Speaking at a dinner to honour the 40th president, Sarah Palin said she considered herself a "western conservative in the spirit of Ronald Reagan".
Newt Gingrich, the former House speaker who is also considering a run for the White House, compared his Pennsylvania roots to Reagan's in a small town in Illinois and said man who ended the Cold War would have handled the turmoil in Egypt with much more certainty than President Barack Obama. Other potential candidates have lavished praise on Reagan, who died in 2004, and cited him as their chief inspiration.
But asked what she made of Mrs Palin as a potential successor to her father, Patti Davis, Mr Reagan's only surviving daughter, said: "You've got to be kidding me."
Ron Reagan, her younger brother, scoffed: "Sarah Palin has nothing in common with my father. Sarah Palin is a soap opera."
Compared to his father, he said that Mr Gingrich would stand "in some dank little basement somewhere or some fantasy world in his own head".

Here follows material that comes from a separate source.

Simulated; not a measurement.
{"formula": "GaAlP2", "space_group": "P-4m2", "property": "point defect", "of": {"defect": "Si on Al's site"}, "method": {"name": "DD-RSH-CAM supercell at one k-point, with the atoms held where r²SCAN left them after a search in PBEsol, and corrected for its size", "program": "VASP 6.6.1, with our DFT code for the band gap and the permittivities, and pydefect 0.10.1 for the correction", "known_error": "Seventeen donors' levels were 0.19 eV from measured ones on average, but the six deeper than 0.1 eV were 0.4 off and the worst 1.7."}, "notes": ["Charges from +1 to −3 were calculated, in a supercell of 48 atoms whose images lie 10.2 Å apart. There, at one mean-value k-point, away from Γ, VASP relaxed 16 defect structures with PBEsol, and then, with r²SCAN, the best at each charge that the defect held. A relaxation stops, often at its first step in the second functional, once it is predicted to gain under 4 meV more in the first or 8 meV in the second, and that gain is counted. One that runs out of steps may have up to 50 meV left. The size correction (after Kumagai and Oba) uses a static permittivity of 10.4 to 10.5 by axis.", "Only the nearest neighbours are listed, so longer bonds may be left out.", "A shallow level's depth isn't the hybrid's own, since the model takes its mass and permittivity from the study in r²SCAN.", "The remaining notes are on the crystal's structure and ground state.", "The gap in r²SCAN is typically 20 to 30% too narrow, by our tests."], "caution": "Some of these results are doubtful; see the notes after them.", "values": {"host_band_gap_eV": 2.4, "stable_charges": [1, 0], "transition_levels": [{"charges": "+1/0", "above_valence_band_eV": 2.33, "below_conduction_band_eV": 0.07, "kind": "shallow donor"}]}, "structure": {"cell": {"a": 3.867, "c": 5.464}, "sites": [["Ga", "1a", 0, 0, 0], ["Al", "1c", 0.5, 0.5, 0.5], ["P", "2g", 0, 0.5, 0.2501]], "relaxed_in": "r²SCAN", "starting_structure": "a calculated one from the Materials Project"}, "ground_state": {"method": "r²SCAN", "program": "our DFT code", "energy_above_hull_meV_per_atom": 4, "magnetic_order": "none"}, "notes_on_the_results": {"notes": ["VASP then ran DD-RSH-CAM on three of the defect's structures and on the perfect cell, with the atoms held. Those are the states that were stable in r²SCAN or might become so, and the hybrid hasn't tested any other charge. The valence-band top is the perfect cell's highest level, moved by r²SCAN's step from its k-point to the true top, and the gap of 2.4 eV is DD-RSH-CAM's by our DFT code. DD-RSH-CAM's share of exact exchange falls from 100% at short range to 12% at long range, which is the inverse of the crystal's electronic permittivity, and is half way between at 0.4 Å.", "As the Fermi level rises through the gap, the defect's charge goes from +1 to 0. (+1/0) is shallow: no deeper state of its electron was found, and a hydrogen-like model with a calculated band mass of 0.53 free-electron masses binds it by roughly 0.065 eV. No negative state was found to be stable in the gap (though the crossing (+1/−1) lies only 0.21 eV inside the conduction band).", "Counting from the valence-band top, the study from r²SCAN's energies, in HSE06's gap of 2.3 eV, has (+1/0) shallow, about 0.065 eV from the conduction-band bottom by a hydrogen-like model.", "At a charge of +1, it has 4 P at 2.29 Å, where Al had 4 P at 2.37 Å.", "Another form of this crystal is 1 meV per atom lower, so this one may be unstable to a distortion that this supercell can't hold."]}, "run_times": {"this_property": ["Our DFT code, r²SCAN DFPT permittivity and Born charges with their ground state (4 atoms, 245 k-points, 700-point k-mesh for the density and further k-points of its own for the field's response): 22 s on 4 vCPUs (Intel Xeon 6975P-C).", "Our DFT code, RPA@r²SCAN dielectric matrix at one q-point with its ground state (4 atoms, 4 k-points, 733 empty bands, 150 eV screening cutoff): 9 s on 4 vCPUs (Intel Xeon).", "Our DFT code, DD-RSH-CAM single point (4 atoms, 108 k-points): 6 s on 16 vCPUs (AMD EPYC).", "Our DFT code, DD-RSH-CAM's screened stand-in single point with band energies (4 atoms, 108 k-points, bands at 1 k-point): 12 s on 16 vCPUs (Intel Xeon).", "Our DFT code, r²SCAN single point (4 atoms, 108 k-points): 3 s on 4 vCPUs (AMD EPYC 9R45).", "Our DFT code, HSE06 single point with band energies (4 atoms, 108 k-points, bands at 1 k-point): 12 s on 16 vCPUs (Intel Xeon).", "Our DFT code, r²SCAN single point with band energies (4 atoms, 216 k-points, bands at 4 k-points): 5 s on 4 vCPUs (Intel Xeon 6975P-C).", "Our DFT code, r²SCAN DFPT Γ-point phonons, permittivity and Born charges with their ground state (4 atoms, 245 k-points, 700-point k-mesh for the density and further k-points of its own for the field's response): 22 s on 4 vCPUs (Intel Xeon 6975P-C).", "pydefect, finite-size charge corrections, 19 runs: 2 to 4 s each on 4 vCPUs, summing to 49 s.", "Its runs, timed or not, include those on the perfect crystal, and the semilocal search for the defect's structures."]}}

Even Michael Reagan, easily the most conservative of the three, was unable to draw any favourable parallels between his father and current would-be successors.
"I don't see anyone in Ronald Reagan's image," he told ABC News. "He was one of a kind."
He added; "Everybody's trying to out-Reagan themselves. They're quoting my father, which is wonderful. But they've got to find their own voice and who they are."
The Republican Party's infatuation with the Reagan legacy was evident in the 2008 campaign. But his reputation has now become unassailable for conservatives, who routinely allude to his promotion of smaller government, muscular foreign policy and indefatigable love of America.
Critics have said the excessive reverence for the past points to a lack of identity and uncertainty about the party's direction.
The Reagan siblings disagreed on what their father's view of the Tea Party would have been. Michael, a Republican political consultant who has regularly clashed with Ron, viewed the conservative movement as a natural heir of his father.
Ron, a liberal broadcaster, and Patti, an author, thought he would have regarded the "vitriol" directed at the current White House by elements of the Tea Party as "extreme".